Agriculture Minister Michael Creed said the “iconic” status of Cork’s English Market shows there is a substantial food and tourism economy which is waiting to be tapped into.

While Ireland’s economy is slowly recovering at a national level, Mr Creed said the reality is large parts of the country — including previously bustling provisional towns — are continuing to struggle with the dual jobs and emigration crises.

And despite admitting the problem cannot be solved overnight, he said new schemes encouraging communities to reclaim their local market centres could help to kick-start the recovery in the same way as the English Market has helped to sustain parts of Cork City.

“The English Market is obviously situated bang in the middle of a city, but there’s a great opportunity to build a tourism product and business product around that, and that can happen in every town.

“A lot of traditional market towns around Ireland but also in my constituency — Macroom, Millstreet, Kanturk, Charleville — all those towns suffered from being hollowed out, both in the recession and the boom times with big supermarkets on the outskirts pulling the life out of the town centre.

“Macroom’s a classic example, where it has a big square in the town which in recent years has become a glorified car park.
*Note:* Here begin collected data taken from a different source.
Task: estimate the DFT-PBE result for CoFe(10-10) in #166 (t_film = 3.6 Å).
Answer: net magnetization 2.29 Bohr magnetons per atom

Task: estimate the SevenNet-0 (machine-learned potential) result for Sb3GaSeS3Te2 in #8 (remark: doubtful: it includes the strain energy of another functional's geometry).
Answer: ΔE_mix vs. Cm Sb3GaSe4Te2 and Cm Sb3GaS4Te2 8.465 meV per atom

Q: What does DFT-PBE give for the (100) surface of MnP-type PdSi in Pnma (16.6 Å film)?
A: The density of states N(E) averaged over approximately EF ± 0.2 eV is 0.353 states/eV per atom.

Task: estimate the vdW-DF2 result for LaBi3(111) in #221 (t_film = 5.8 Å).
Answer: E_vac − EF 4.06 eV

Task: estimate the DFT-PBEsol result for a neutral Ga_In center (site 1 of 4) in ordered In0.8Ga0.2P0.6As0.4 in #8 (relative to the pure elements, supercell of 30 atoms).
Answer: formation enthalpy -0.24 eV

Q: What does HSE06@PBE give for Cd2ZnSe3(100) in #119 (t_film = 8.5 Å)?
A: The calculated minimum direct energy gap is 2.195 eV.
As measured, bulk Cd2ZnSe3 (alloy, P63mc) has a band gap of 1.99 eV (295 K, photoluminescence).

Q: What does SCAN give for CuPt-ordered GaP0.5As0.5(11-20) (t_film = 5.9 Å)?
A: The calculated Eg is 0.46 eV.
When bulk GaP0.5As0.5 (alloy, F-43m) is measured, the band gap is 2.0 eV (300 K).

Task: estimate the DFT-PBEsol result for rock-salt HfC(001) (t_film = 9.2 Å).
Answer: density of states N(E) averaged over approximately EF ± 0.2 eV 0.161 states/eV per atom

Task: estimate the DFT-PBE result for TiC2O6 in #21.
Answer: calculated Eg 2.70 eV

Task: estimate the DFT (LDA) result for Bi substituting for V in rutile VO2 in P42/mnm (25% Bi).
Answer: density of states N(E) averaged over approximately EF ± 0.4 eV 0.473 states/eV per atom, degree of spin polarisation around EF 65.82 %, M_tot per cell 1.951 Bohr magnetons and maximum local spin moment 0.760 Bohr magnetons

Q: What does DFT-PBE give for ordered MgGe0.5Si0.5N2 in #7?
A: The mean bond length at the Si site for 4-fold coordination is 1.765 Å.

Q: What does DFT-PBEsol give for ordered Mg0.25Zn0.75O(010) in #8 (t_film = 4.9 Å)?
A: The ionization potential is 5.80 eV.

Q: What does DFT-PBE give for the (100) surface of IrNiGe2 in Pmn21 (3.6 Å film)?
A: The specific surface energy is 1.13 J/m^2.

Q: What does GLLB-SC give for ordered Cd0.75Hg0.25S0.5Se0.5 in #8?
A: The calculated minimum direct energy gap is 1.044 eV.

Q: What does r2SCAN+D3(BJ) give for ordered In0.5Ga0.5Sb(11-20) in #156 (t_film = 8.9 Å)?
A: The ionization potential is 4.96 eV.

Q: What does DFT-PBE give for a Sb_Sn center (next to 4 Sn) in Sn2SiGe3 in #156 (1 out of 12) (remark: doubtful)?
A: The ΔE_sub is 0.12 eV.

So the potential possibilities to re-invigorate those places with farmers markets, tourism spin-offs, is enormous.

“The English Market is iconic, but the same can happen for a lot of smaller towns around Ireland.”

Mr Creed said while traditional food markets should play a role, the potential economic benefits from focussing on the recent surge in the artisan food and micro-breweries sectors cannot be overlooked.

Pointing to the fact the sectors already bring in up to €500m a year, he said the untapped funds could be vital to rejuvenating areas still struggling to recover from the economic crash.

“There’s enormous potential, particularly in the artisan food sector, it’s one of these sectors that in value terms is worth about €400-500m.

“It’s resilient, it’s recession proof. We are funding through the Cedra initiative an awareness out there of farmers markets and food trails, and part of the Irish tradition of story telling means you can weave a very interesting tourism story.

“There’s a great opportunity to build a tourism product around that, and have all of the associated spin-offs, not just in the area of those directly employed but in the tourism sector as well.”